Wednesday, July 2, 2014

In the Watches of the Night

I am not an easy bedfellow.

When my mind is not at ease, I rage in my struggle to fall asleep. The concerns of the day (real and imagined) grip me. Trying to shake them, I roll from my right shoulder to my left, then flat on my back, then back to my right. I creep closer to my wife, hoping her slumber is contagious; I turn away, attempting to change my luck once again.

If sleep does finally overtake me, it isn't long before my anxieties interrupt once more. I then get into full battle mode, cursing audibly the sleeplessness, punching my pillows into submission, rearranging, yanking the covers up, then off, fueling anxiety with anger, commanding my disobedient wretch of a brain to just fall asleep already.

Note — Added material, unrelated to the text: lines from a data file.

Q: What does r²SCAN+rVV10//rev-vdW-DF2 give for solid Hf(C5Me5)(iPr-famd)Cl2 (molecular crystal, space group P212121, 4 formula units per primitive cell, hypothetical packing copied from the Zr analogue, an ordered model of a disordered crystal) (remark: the same calculation in rev-vdW-DF2 missed its lab check on differences between like compounds)?
A: The static-lattice sublimation energy is 137.0 kJ mol⁻¹ and the approximate solid-to-gas enthalpy change at 298 K (static energy change − 2RT) is 132.0 kJ mol⁻¹.

Q: What does r²SCAN+rVV10//rev-vdW-DF2 give for solid Ga(C3H9As)I3 (C3H9As has SMILES C[As](C)C) (molecular crystal, space group P-1) (remark: the same calculation in rev-vdW-DF2 missed its lab check on differences between like compounds)?
A: The static-lattice sublimation energy is 110.4 kJ mol⁻¹ and the enthalpy of sublimation at 298 K is 106.0 kJ mol⁻¹.

Q: What does r²SCAN-D4//rev-vdW-DF2 give for solid Ti(C5H5)2(OMe)Cl (molecular crystal, space group Pbca, 8 formula units per primitive cell) (remark: the same calculation in rev-vdW-DF2 missed its lab check on differences between like compounds)?
A: The static-lattice sublimation energy is 103.3 kJ mol⁻¹, the approximate solid-to-gas enthalpy change at 298 K (static energy change − 2RT) is 98.4 kJ mol⁻¹ and the D4 dispersion contribution to the static sublimation energy is 54.6 kJ mol⁻¹.

Task: estimate the rev-vdW-DF2 result for solid Zr(C17H29)(C7H7) (C17H29 has SMILES CC(C)c1c[c-](C(C)C)c(C(C)C)c1C(C)C, C7H7 has SMILES C1=CC=C[CH-]C=C1) (molecular crystal, space group P21/c, 4 formula units per primitive cell) (remark: this method missed its lab check on differences between like compounds; this functional's sublimation energies depend on the pseudopotentials).
Answer: static-lattice sublimation energy 137.4 kJ mol⁻¹, approximate solid-to-gas enthalpy change at 298 K (static energy change − 2RT) 132.4 kJ mol⁻¹, energy required to separate the crystal into isolated molecules frozen at their crystal geometry 142.4 kJ mol⁻¹ and negative of the monomer deformation energy in the crystal (−E_def) -5.0 kJ mol⁻¹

I suppose the thoughts keeping me awake are not unlike those that keep you awake: uncertainty about the future, mistakes I've made through the day, anger, disappointment. Reliving all of game day was another common trigger for me. For whatever reason, these thoughts have a way of establishing a stronghold in my consciousness in the long hours of the night. And if I do luck into falling asleep in the midst of these, they are ready to enter my heart once again as soon as the alarm announces a new day. Typically, the negative has staying (and waking) power.

In the middle of a long spring of many sleepless nights strung together, I came across this from Psalm 63:

     My soul will be satisfied as with fat and rich food,
     and my mouth will praise you with joyful lips,
     when I remember you upon my bed,
     and meditate on you in the watches of the night (v. 5-6)

Rather than being kept awake by the earthly, the temporary, and the unpredictable, here is an offering to find satisfaction and joy by instead remembering the Source of all hope and goodness.

When I mess up, lose control, and say or do something that I regret, I can lie on my bed obsessed with the sin or the Forgiver of Sins. Angry over perceived wrongs, I can stay disappointed over flawed humanity or count on the One with a flawless track record since the beginning of time. I can be afraid of the temporal or comforted by the Eternal.

It doesn't seem like such a hard choice.

Oh God, may I remember You and meditate on you in the watches of the night.